Articles | Volume 69, issue 3
https://doi.org/10.5194/gh-69-171-2014
https://doi.org/10.5194/gh-69-171-2014
Standard article
 | 
08 Oct 2014
Standard article |  | 08 Oct 2014

Von Interaktion zu Transaktion – Konsequenzen eines pragmatischen Mensch-Umwelt-Verständnisses für eine Geographie der Mitwelt

C. Steiner

Abstract. Questions about how human-environment-relations can be conceptualized in a non-dualistic way have been intensively discussed throughout the last decades. The majority of the established realist and constructivist perspectives aim at explaining a given situation by analytically dissecting it. Unfortunately, such an interactionist perspective systematically reproduces the dualistic division between humans, environment and nature.

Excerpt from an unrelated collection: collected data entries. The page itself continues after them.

Simulation summary

Li3ScTi4Co2Ni3Ge5 in P1 | Boltzmann transport at a constant relaxation time (r2SCAN's bands fitted to HSE06's, with spin-orbit coupling) | conductivity mass with 10²¹ holes per cm³ at 600 K 1.78 mₑ | Seebeck coefficient with 10²¹ holes per cm³ at 600 K from the bands alone 178 μV/K | ratio of the best axis's peak power factor with electrons at 600 K to the worst axis's at that doping 2.1 | ratio of the best axis's peak power factor with holes at 600 K to the worst axis's at that doping 1.3 | complexity factor with 10²¹ electrons per cm³ at 600 K 1.2 | complexity factor with 10²¹ holes per cm³ at 600 K 3.3
MoWTeSe3 in Pmn2_1, temperature: 600, bands: hse06, carriers: electrons, doping: 19 | AMSET without the carriers' screening of phonons (r2SCAN's bands fitted to HSE06's, with spin-orbit coupling) | Seebeck coefficient with 10¹⁹ electrons per cm³ at 600 K by AMSET -448 μV/K | peak power factor with electrons at 600 K by AMSET 62.8 μW/(cm K²) | peak power factor with electrons at 600 K by AMSET along the best axis 75.4 μW/(cm K²) | ratio of the best axis's peak power factor with electrons at 600 K by AMSET to the worst axis's at that doping 1.7 | peak figure of merit with electrons at 600 K for an assumed lattice 1.97
AlMo2Si3 in P3_112, spin-orbit: if heavy | isotropic Eliashberg theory in r2SCAN | superconducting temperature by isotropic Eliashberg theory in r2SCAN, with any correction for spin-orbit coupling 0.0 K
Al2GaCu3O6 in P-3m1, (01-12) surface | r²SCAN | ionization energy 4.8 eV
Ta3NpB4O16 in C222, (111) surface | r²SCAN | surface energy 0.8 J/m²
dinickel germanide (Ni2Ge) in P-62m, (0001) surface, no spin | r²SCAN | surface energy 1.6 J/m²
GaZnMg in P6_3mc | r²SCAN | volume 17 Å³ per atom
HfO2 in C2/m | r²SCAN | volume 14 Å³ per atom; vs experiment: HfO2 (P21/c): volume = 11.53 Å³/atom (diffraction)
InZn2PSe2 in Imm2 | DD-r2SCANH with spin-orbit coupling | theoretical band gap 2.2 eV
WZrO5 in P4/n | r2SCAN+U | electronic permittivity 4.56 | lowest optical vibration at Γ 69 cm⁻¹ | highest vibration at Γ, with the longitudinal shift 975 cm⁻¹ | lowest polar vibration 163 cm⁻¹ | static birefringence 1.79
GaSbS in Pnma | r2SCAN+rVV10 | magnetic moment 0.0 μB per atom
GeClF in Pnma, (201) surface | r²SCAN | surface energy 0.1 J/m²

In contrast, this paper offers a transactive perspective origin in classical pragmatism and discusses its meta-theoretical consequences for human-environment-research. A transactionist perspective interprets the world as a flow of unique and entangled events. Instead of ontologically separating humans and environment, it advocates to look at their relations as being part of a "connatural world". Such a point of view raises new ethical and political questions for geographical human-environment research, argues for a renaissance of ideographic methodologies and hints to a fruitful unity of geographical inquiry.